One of the perks to being a volunteer is that your ticket is free. You can walk around the exhibit halls and attend the panels. Since that is $130 that will be refunded back to me I decided that I can afford to splurge a little and buy some artwork from the amazing artists at CTN. I bought a bit more than I planned but there were just so many tigers. I'm a big fan of tigers and I just could not resist. When I got off volunteering on Friday, after hearing people talk about how amazing the exhibit hall was and all the interesting booths, my first step was to see the exhibit hall. As I stepped in I immediately saw a booth with many drawings of tigers. I made a beeline for the booth and met the artist Tori Davis. I didn't know it at the time, I just loved her instantly for all the tigers, but she is a visual development artist with an amazing CV of having worked on Disney's Frankenweenie, Blue Sky's Rio, vis dev for Sony, background artist for Nickelodeon, and etc. She is awesome. We talked about tigers and big cats. Completely jealous that she knows a person who has a big cat sanctuary so Tori got to go and actually study the beautiful animals up close. Good thing I brought my tiger hat, just in case if I had a bad hair day and I didn't want to deal with it, so I wore it on Saturday and I showed it to her which led to us taking a few selfies.

toricat

I'm sorry if a fanboy a little (ok, a lot) over him but Bobby Chiu is one of my biggest inspirations. He was the one that inspired me to get into the animation industry while I was studying art at University of Washington. I thought I would go into visual development and/or matte painting. I didn't buy any prints from him last year as while his works from Tim Burton's Alice in Wonderland were great I wanted one of his personal works that had a full composition and story. While his prints are a bit more expensive, I saw that he was selling Big Bad Bunny Eater and I just had to buy it. Big Bad Bunny Eater is one of my favorite works of him as it is so amusing and clever, and my other favorite is Early Bloom. I wish I got to talk to him some more but I didn't really know what to say other than the standard "thank you for continuously inspiring me" as I had already asked a lot of questions last year. I promise to be more prepared next time!

bunnyeater

Over in the expanded tent area is where the new talent get to exhibit their works. Exhibiting this year is Cody Lyon and Finn from HOUND Illustration. Cody is an amazing artist, I love his drawings that he would post up on Facebook and the fun drawings that he would do while at Tea Time. I love Tigger from Winnie the Pooh so I just had to buy this drawing. If I can get him to do something Calvin and Hobbes I will be on that in a heartbeat.

by Hound Illustration

I had seen Gary Montablano's artwork at last year's CTN, most notably was that I saw large posters of tigers.
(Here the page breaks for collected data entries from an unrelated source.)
Relaxed structures from a DFT study of SiClF3 adsorbed on Mo/Si-terminated tetragonal MoSi2(110)

They can include metastable forms and reference structures, such as a clean host or a free molecule. Learned potentials proposed many of the starting structures, and made any amorphous part.

A slab (ClF3Mo28Si57), relaxed in rev-vdW-DF2 with the first 42 atoms held:
89
Lattice="12.0174 0 0 -6.0044 10.4182 0 0 0 25" pbc="T T F"
Si 10.746 0.245 6
Mo 8.155 0.744 6
Si 5.564 1.243 6
Si 3.021 1.733 6
Mo 0.43 2.232 6
Si 9.857 2.732 6
Si 7.314 3.222 6
Mo 4.723 3.721 6
Si 2.132 4.22 6
Si -0.411 4.71 6
Mo -3.002 5.209 6
Si 6.424 5.708 6
Si 3.881 6.198 6
Mo 1.29 6.697 6
Si -1.301 7.197 6
Si -3.844 7.686 6
Mo 5.583 8.186 6
Si 2.992 8.685 6
Si 0.449 9.175 6
Mo -2.142 9.674 6
Si -4.733 10.173 6
Mo 0 0 8.274
Si 9.426 0.499 8.274
Si 6.884 0.989 8.274
Mo 4.293 1.488 8.274
Si 1.702 1.988 8.274
Si -0.841 2.477 8.274
Mo 8.585 2.977 8.274
Si 5.994 3.476 8.274
Si 3.451 3.966 8.274
Mo 0.86 4.465 8.274
Si -1.731 4.964 8.274
Si 7.744 5.454 8.274
Mo 5.153 5.953 8.274
Si 2.562 6.452 8.274
Si 0.019 6.942 8.274
Mo -2.572 7.441 8.274
Si 6.854 7.941 8.274
Si 4.312 8.431 8.274
Mo 1.721 8.93 8.274
Si -0.871 9.429 8.274
Si -3.413 9.919 8.274
Mo 8.155 0.743 10.517
Mo 0.43 2.233 10.518
Mo 4.723 3.722 10.517
Mo -3.001 5.215 10.522
Mo 1.291 6.698 10.519
Mo 5.583 8.186 10.519
Mo -2.143 9.669 10.522
Si 10.746 0.245 10.569
Si 5.564 1.244 10.568
Si 3.022 1.734 10.569
Si 9.857 2.731 10.568
Si 7.313 3.221 10.568
Si 2.132 4.22 10.57
Si -0.41 4.71 10.567
Si 6.423 5.708 10.567
Si 3.88 6.198 10.57
Si -1.3 7.197 10.572
Si -3.844 7.687 10.572
Si 2.992 8.685 10.57
Si 0.45 9.175 10.569
Si -4.734 10.174 10.569
Mo 0 0.002 12.722
Mo 4.293 1.487 12.72
Mo 8.585 2.977 12.719
Mo 0.861 4.464 12.721
Mo 5.152 5.952 12.721
Mo -2.573 7.44 12.737
Mo 1.721 8.932 12.722
Si 9.402 0.502 12.826
Si 6.908 0.989 12.828
Si 1.677 1.989 12.827
Si -0.817 2.476 12.829
Si 5.969 3.476 12.83
Si 3.477 3.963 12.826
Si -1.753 4.953 12.814
Si 7.761 5.442 12.814
Si 2.538 6.454 12.829
Si 0.051 6.94 12.825
Si 6.822 7.944 12.825
Si 4.335 8.43 12.828
Si -0.89 9.44 12.821
Si -3.39 9.928 12.821
F -2.572 7.467 15.416
F -1.677 5.225 16.312
F 7.805 5.691 16.303
Si -2.786 6.328 16.511
Cl -2.642 7.151 18.339

A slab (ClF3Mo28Si57), relaxed in rev-vdW-DF2 with the first 42 atoms held:
89
Lattice="12.0174 0 0 -6.0044 10.4182 0 0 0 25" pbc="T T F"
Si 10.746 0.245 6
Mo 8.155 0.744 6
Si 5.564 1.243 6
Si 3.021 1.733 6
Mo 0.43 2.232 6
Si 9.857 2.732 6
Si 7.314 3.222 6
Mo 4.723 3.721 6
Si 2.132 4.22 6
Si -0.411 4.71 6
Mo -3.002 5.209 6
Si 6.424 5.708 6
Si 3.881 6.198 6
Mo 1.29 6.697 6
Si -1.301 7.197 6
Si -3.844 7.686 6
Mo 5.583 8.186 6
Si 2.992 8.685 6
Si 0.449 9.175 6
Mo -2.142 9.674 6
Si -4.733 10.173 6
Mo 0 0 8.274
Si 9.426 0.499 8.274
Si 6.884 0.989 8.274
Mo 4.293 1.488 8.274
Si 1.702 1.988 8.274
Si -0.841 2.477 8.274
Mo 8.585 2.977 8.274
Si 5.994 3.476 8.274
Si 3.451 3.966 8.274
Mo 0.86 4.465 8.274
Si -1.731 4.964 8.274
Si 7.744 5.454 8.274
Mo 5.153 5.953 8.274
Si 2.562 6.452 8.274
Si 0.019 6.942 8.274
Mo -2.572 7.441 8.274
Si 6.854 7.941 8.274
Si 4.312 8.431 8.274
Mo 1.721 8.93 8.274
Si -0.871 9.429 8.274
Si -3.413 9.919 8.274
Mo 8.155 0.744 10.516
Mo 0.431 2.233 10.515
Mo 4.725 3.73 10.528
Mo -3.002 5.209 10.518
Mo 1.289 6.697 10.518
Mo 5.581 8.176 10.526
Mo -2.143 9.673 10.516
Si 10.746 0.246 10.567
Si 5.564 1.242 10.568
Si 3.021 1.732 10.568
Si 9.857 2.73 10.569
Si 7.316 3.221 10.568
Si 2.13 4.22 10.568
Si -0.412 4.709 10.569
Si 6.427 5.708 10.574
Si 3.879 6.198 10.575
Si -1.3 7.197 10.57
Si -3.841 7.686 10.567
Si 2.99 8.685 10.567
Si 0.448 9.176 10.569
Si -4.732 10.175 10.567
Mo 0 0 12.716
Mo 4.292 1.488 12.719
Mo 8.585 2.973 12.722
Mo 0.859 4.461 12.722
Mo -2.571 7.444 12.721
Mo 1.719 8.932 12.721
Si 9.403 0.5 12.827
Si 6.907 0.986 12.826
Si 1.676 1.986 12.828
Si -0.818 2.474 12.823
Si 5.974 3.457 12.818
Si 3.465 3.946 12.817
Si -1.753 4.965 12.829
Si 7.783 5.45 12.824
Mo 5.154 5.957 12.755
Si 2.523 6.456 12.823
Si 0.042 6.94 12.829
Si 6.839 7.959 12.812
Si 4.333 8.447 12.812
Si -0.895 9.432 12.824
Si -3.388 9.919 12.83
Cl 5.1 5.726 15.512
F 6.902 8.027 16.168
F 4.371 8.554 16.178
Si 5.468 7.473 16.514
F 5.407 7.156 18.058

A slab (ClF3Mo28Si57), relaxed in rev-vdW-DF2 with the first 42 atoms held:
89
Lattice="12.0174 0 0 -6.0044 10.4182 0 0 0 25" pbc="T T F"
Si 10.746 0.245 6
Mo 8.155 0.744 6
Si 5.564 1.243 6
Si 3.021 1.733 6
Mo 0.43 2.232 6
Si 9.857 2.732 6
Si 7.314 3.222 6
Mo 4.723 3.721 6
Si 2.132 4.22 6
Si -0.411 4.71 6
Mo -3.002 5.209 6
Si 6.424 5.708 6
Si 3.881 6.198 6
Mo 1.29 6.697 6
Si -1.301 7.197 6
Si -3.844 7.686 6
Mo 5.583 8.186 6
Si 2.992 8.685 6
Si 0.449 9.175 6
Mo -2.142 9.674 6
Si -4.733 10.173 6
Mo 0 0 8.274
Si 9.426 0.499 8.274
Si 6.884 0.989 8.274
Mo 4.293 1.488 8.274
Si 1.702 1.988 8.274
Si -0.841 2.477 8.274
Mo 8.585 2.977 8.274
Si 5.994 3.476 8.274
Si 3.451 3.966 8.274
Mo 0.86 4.465 8.274
Si -1.731 4.964 8.274
Si 7.744 5.454 8.274
Mo 5.153 5.953 8.274
Si 2.562 6.452 8.274
Si 0.019 6.942 8.274
Mo -2.572 7.441 8.274
Si 6.854 7.941 8.274
Si 4.312 8.431 8.274
Mo 1.721 8.93 8.274
Si -0.871 9.429 8.274
Si -3.413 9.919 8.274
Mo 8.155 0.744 10.516
Mo 0.431 2.234 10.516
Mo 4.725 3.73 10.526
Mo -3.002 5.21 10.519
Mo 1.289 6.697 10.518
Mo 5.581 8.176 10.528
Mo -2.142 9.673 10.515
Si 10.746 0.246 10.568
Si 5.564 1.242 10.567
Si 3.02 1.732 10.567
Si 9.857 2.731 10.569
Si 7.316 3.221 10.567
Si 2.129 4.22 10.567
Si -0.412 4.71 10.57
Si 6.427 5.708 10.575
Si 3.879 6.199 10.574
Si -1.3 7.198 10.57
Si -3.842 7.687 10.568
Si 2.99 8.685 10.568
Si 0.448 9.176 10.569
Si -4.733 10.174 10.568
Mo 0 0 12.719
Mo 4.292 1.488 12.716
Mo 8.586 2.974 12.721
Mo 0.859 4.462 12.721
Mo -2.571 7.446 12.722
Mo 1.72 8.933 12.722
Si 9.402 0.502 12.826
Si 6.907 0.988 12.828
Si 1.676 1.988 12.83
Si -0.817 2.475 12.824
Si 5.973 3.459 12.813
Si 3.466 3.947 12.812
Si -1.754 4.966 12.829
Si 7.782 5.45 12.824
Mo 5.152 5.949 12.755
Si 2.523 6.457 12.823
Si 0.041 6.941 12.829
Si 6.841 7.96 12.817
Si 4.332 8.449 12.818
Si -0.894 9.432 12.823
Si -3.388 9.92 12.828
Cl 5.201 6.184 15.509
F 5.902 3.35 16.183
F 3.375 3.898 16.159
Si 4.812 4.441 16.512
F 4.867 4.76 18.055

A slab (ClF3Mo28Si57), relaxed in rev-vdW-DF2 with the first 42 atoms held:
89
Lattice="12.0174 0 0 -6.0044 10.4182 0 0 0 25" pbc="T T F"
Si 10.746 0.245 6
Mo 8.155 0.744 6
Si 5.564 1.243 6
Si 3.021 1.733 6
Mo 0.43 2.232 6
Si 9.857 2.732 6
Si 7.314 3.222 6
Mo 4.723 3.721 6
Si 2.132 4.22 6
Si -0.411 4.71 6
Mo -3.002 5.209 6
Si 6.424 5.708 6
Si 3.881 6.198 6
Mo 1.29 6.697 6
Si -1.301 7.197 6
Si -3.844 7.686 6
Mo 5.583 8.186 6
Si 2.992 8.685 6
Si 0.449 9.175 6
Mo -2.142 9.674 6
Si -4.733 10.173 6
Mo 0 0 8.274
Si 9.426 0.499 8.274
Si 6.884 0.989 8.274
Mo 4.293 1.488 8.274
Si 1.702 1.988 8.274
Si -0.841 2.477 8.274
Mo 8.585 2.977 8.274
Si 5.994 3.476 8.274
Si 3.451 3.966 8.274
Mo 0.86 4.465 8.274
Si -1.731 4.964 8.274
Si 7.744 5.454 8.274
Mo 5.153 5.953 8.274
Si 2.562 6.452 8.274
Si 0.019 6.942 8.274
Mo -2.572 7.441 8.274
Si 6.854 7.941 8.274
Si 4.312 8.431 8.274
Mo 1.721 8.93 8.274
Si -0.871 9.429 8.274
Si -3.413 9.919 8.274
Mo 8.153 0.735 10.528
Mo 0.43 2.231 10.515
Mo 4.722 3.721 10.516
Mo -3.002 5.21 10.516
Mo 1.292 6.707 10.526
Mo 5.584 8.186 10.518
Mo -2.143 9.674 10.518
Si 10.748 0.245 10.568
Si 5.562 1.244 10.568
Si 3.02 1.734 10.569
Si 9.857 2.733 10.568
Si 7.314 3.222 10.568
Si 2.132 4.218 10.567
Si -0.412 4.708 10.567
Si 6.425 5.707 10.569
Si 3.884 6.198 10.567
Si -1.303 7.197 10.567
Si -3.845 7.686 10.57
Si 2.994 8.684 10.574
Si 0.446 9.175 10.574
Si -4.732 10.174 10.57
Mo 0.001 0.004 12.722
Mo 4.292 1.492 12.722
Mo 8.585 2.976 12.719
Mo 0.86 4.465 12.716
Mo 5.154 5.951 12.721
Mo -2.574 7.439 12.721
Si 9.412 0.519 12.817
Si 6.904 1.008 12.818
Si 1.678 1.991 12.823
Si -0.816 2.479 12.828
Si 5.97 3.478 12.826
Si 3.474 3.965 12.828
Si -1.756 4.964 12.83
Si 7.768 5.451 12.824
Si 2.54 6.435 12.813
Si 0.034 6.923 12.812
Si 6.831 7.943 12.829
Si 4.35 8.427 12.823
Mo 1.719 8.926 12.755
Si -0.91 9.433 12.823
Si -3.391 9.918 12.829
Cl 1.768 9.161 15.509
F 2.494 6.333 16.179
F -0.037 6.86 16.161
Si 1.396 7.414 16.511
F 1.452 7.732 18.055

A slab (ClF3Mo28Si57), relaxed in rev-vdW-DF2 with the first 42 atoms held:
89
Lattice="12.0174 0 0 -6.0044 10.4182 0 0 0 25" pbc="T T F"
Si 10.746 0.245 6
Mo 8.155 0.744 6
Si 5.564 1.243 6
Si 3.021 1.733 6
Mo 0.43 2.232 6
Si 9.857 2.732 6
Si 7.314 3.222 6
Mo 4.723 3.721 6
Si 2.132 4.22 6
Si -0.411 4.71 6
Mo -3.002 5.209 6
Si 6.424 5.708 6
Si 3.881 6.198 6
Mo 1.29 6.697 6
Si -1.301 7.197 6
Si -3.844 7.686 6
Mo 5.583 8.186 6
Si 2.992 8.685 6
Si 0.449 9.175 6
Mo -2.142 9.674 6
Si -4.733 10.173 6
Mo 0 0 8.274
Si 9.426 0.499 8.274
Si 6.884 0.989 8.274
Mo 4.293 1.488 8.274
Si 1.702 1.988 8.274
Si -0.841 2.477 8.274
Mo 8.585 2.977 8.274
Si 5.994 3.476 8.274
Si 3.451 3.966 8.274
Mo 0.86 4.465 8.274
Si -1.731 4.964 8.274
Si 7.744 5.454 8.274
Mo 5.153 5.953 8.274
Si 2.562 6.452 8.274
Si 0.019 6.942 8.274
Mo -2.572 7.441 8.274
Si 6.854 7.941 8.274
Si 4.312 8.431 8.274
Mo 1.721 8.93 8.274
Si -0.871 9.429 8.274
Si -3.413 9.919 8.274
Mo 8.155 0.743 10.517
Mo 0.43 2.232 10.518
Mo 4.723 3.722 10.517
Mo -3.001 5.214 10.521
Mo 1.291 6.698 10.519
Mo 5.583 8.185 10.519
Mo -2.143 9.669 10.522
Si 10.746 0.245 10.569
Si 5.564 1.244 10.568
Si 3.022 1.734 10.569
Si 9.857 2.73 10.568
Si 7.313 3.221 10.568
Si 2.133 4.219 10.57
Si -0.409 4.71 10.567
Si 6.423 5.708 10.567
Si 3.881 6.198 10.57
Si -1.3 7.197 10.572
Si -3.844 7.687 10.572
Si 2.993 8.685 10.57
Si 0.45 9.175 10.569
Si -4.734 10.173 10.569
Mo 0.001 0.002 12.722
Mo 4.293 1.487 12.721
Mo 8.585 2.977 12.719
Mo 0.861 4.463 12.721
Mo 5.153 5.952 12.722
Mo -2.572 7.439 12.737
Mo 1.721 8.932 12.722
Si 9.402 0.502 12.826
Si 6.909 0.989 12.828
Si 1.678 1.989 12.827
Si -0.817 2.475 12.829
Si 5.969 3.475 12.83
Si 3.477 3.963 12.826
Si -1.753 4.952 12.812
Si 7.762 5.442 12.815
Si 2.538 6.454 12.829
Si 0.052 6.94 12.824
Si 6.823 7.943 12.826
Si 4.335 8.429 12.828
Si -0.889 9.44 12.821
Si -3.39 9.928 12.822
F -2.544 7.45 15.423
F -1.596 5.209 16.269
F 7.881 5.643 16.335
Si -2.712 6.296 16.511
Cl -2.524 7.099 18.343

This year I actually went up to greet him and we talked for awhile. It was great as he knew me by face as I had helped him for exhibitor check-ins. I loved the large black tiger as it sort of reminded me of the Great Sphinx of Giza and the Cave of Wonders from Aladdin. The other poster I got had two tigers on it and it reminded me of one of my favorite novels, Tiger's Curse by Colleen Houck, that features a white and a black tiger.

by Gary Montablano

The Daily Zoo, by Chris Ayers, is one of those big names that I know of and have looked at a few times but was unfortunately ill prepared to meet. I've loved his artwork and his animals always bring a smile to my face so I had to stop by and buy a print of Content Kitty. I wish I could have spoken to him some more but I wasn't sure what to say.

dailyzoo

Big fan of Andreas Deja. I was incredibly disappointed last year when I got cut off while waiting in line to talk to him and hopefully get a drawing as it was after an evening panel and it was getting to late into the night. Now back to the present, on Friday night my friend who was on closer relations with him introduced me to Andreas and even asked if he would do a drawing for me. Andreas was just walking out so he said that he would promise me a drawing the next day if I show up at the demo that he will be presenting. He remembered and was apparently looking for me during the demo. Unfortunately I wasn't able to make it to the demo and showed up near the end while he was answering questions. I went up and greeted him saying "Hi, sorry I missed your demo. Hopefully I can catch up with you later and talk with you some more and ask about how your film, Mushka, is doing." I was not expecting to get a drawing as I was too late and missed it, I just mainly wanted to greet and apologize. Instead, Andreas was like "I owe this guy a drawing. Can I draw something for him right now? I'm going to draw something for him right now." So amazing. I got a personal drawing of Scar. I was grinning like a fool as this completely made my day and all of CTN. While I love Scar, all things Lion King, as Andreas was finishing the drawing it dawned on me that instead of asking for Scar I should have asked him to draw me Mushka. Next year! I think I was trying to do a snarl/growl face in the picture but I was just smiling too much.

scar

I stopped by the Nickelodeon booth to ask some questions about their studio and production as I had met another volunteer who works as a texture artist for Nickelodeon. This was confusing as what I knew was that back when Nickelodeon came to talk at AAU about their internship program, what I thought I learned was that they were more of a preproduction studio and they sent their production to other countries. Turns out they outsource the animation but still keep the other areas of production in house. This lets me keep my options a bit more open which is nice.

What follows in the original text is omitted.